Dimitris C. Lagoudas
Aerospace Engineering Department
Texas A&M University
Gary D. Seidel
Aerospace Engineering Department
Texas A&M University

ABSTRACT
Continuum level micromechanics approaches are employed herein to study the effects of interphase
regions on the elastic, electrical, and thermal properties of carbon nanotube reinforced polymer matrix
composites. The interphase regions are seen as a result of carbon nanotube-polymer interactions which
can be dependent on nanotube functionalization, or lack thereof, and have thicknesses on the order of
carbon nanotube radii or larger. Additional near zero thickness interphase regions are identified as means
of phenomenologically introducing nanoscale interface effects such as the Kapitza resistance and electron
hopping on the thermal and electrical conductivities, respectively. Emphasis is placed on the use of the
generalized self-consistent composite cylinders (GSC-CC) approach in the determination of the effective
elastic constants and electrical and thermal conductivities of aligned carbon nanotube-epoxy
nanocomposites.

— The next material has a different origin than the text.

According to PW91, a (1 0 0) slab of AgCuAl₂ (Imm2) (t_film = 4.4 Å) has a work function Φ of 4.18 eV.
According to PBE, an arsenic-for-tellurium substitution (next to 3 Bi and 3 Sb) in a sheet of GeBiSbTe₄ (dopant: As, 6.25%) (remark: doubtful) has a work function Φ of 5.12 eV.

{"formula": "palladium(II) disulfate (PdS2O7)", "sg": "P21/c", "xc": "r2SCAN and HSE06", "strongest infrared line [cm-1]": 1198, "strongest infrared line's intensity [km/mol]": 1667, "total infrared intensity [km/mol]": 7723, "highest polar longitudinal frequency [cm-1]": 1330}
{"formula": "CrF6Na", "sg": "Pnma", "xc": "r2SCAN+U and HSE06", "strongest infrared line [cm-1]": 641, "strongest infrared line's intensity [km/mol]": 643, "total infrared intensity [km/mol]": 2455, "highest polar longitudinal frequency [cm-1]": 798}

The GSC-CC approach allows for the calculation of the appropriate mechanical,
electrical and thermal concentration tensors for coated, hollow cylinders where one can not directly take
advantage of Eshelby solutions. These concentration tensors are then used in a micromechanics averaging
approach towards determining the effective Young’s modulus, shear modulus, and thermal and electrical
conductivity of nanocomposites consisting of randomly oriented nanotubes in epoxy. The results are
compared to experimental data available in the literature, and the impact of the interphase regions on the
percolation limits for electrical and thermal conductivity are discussed.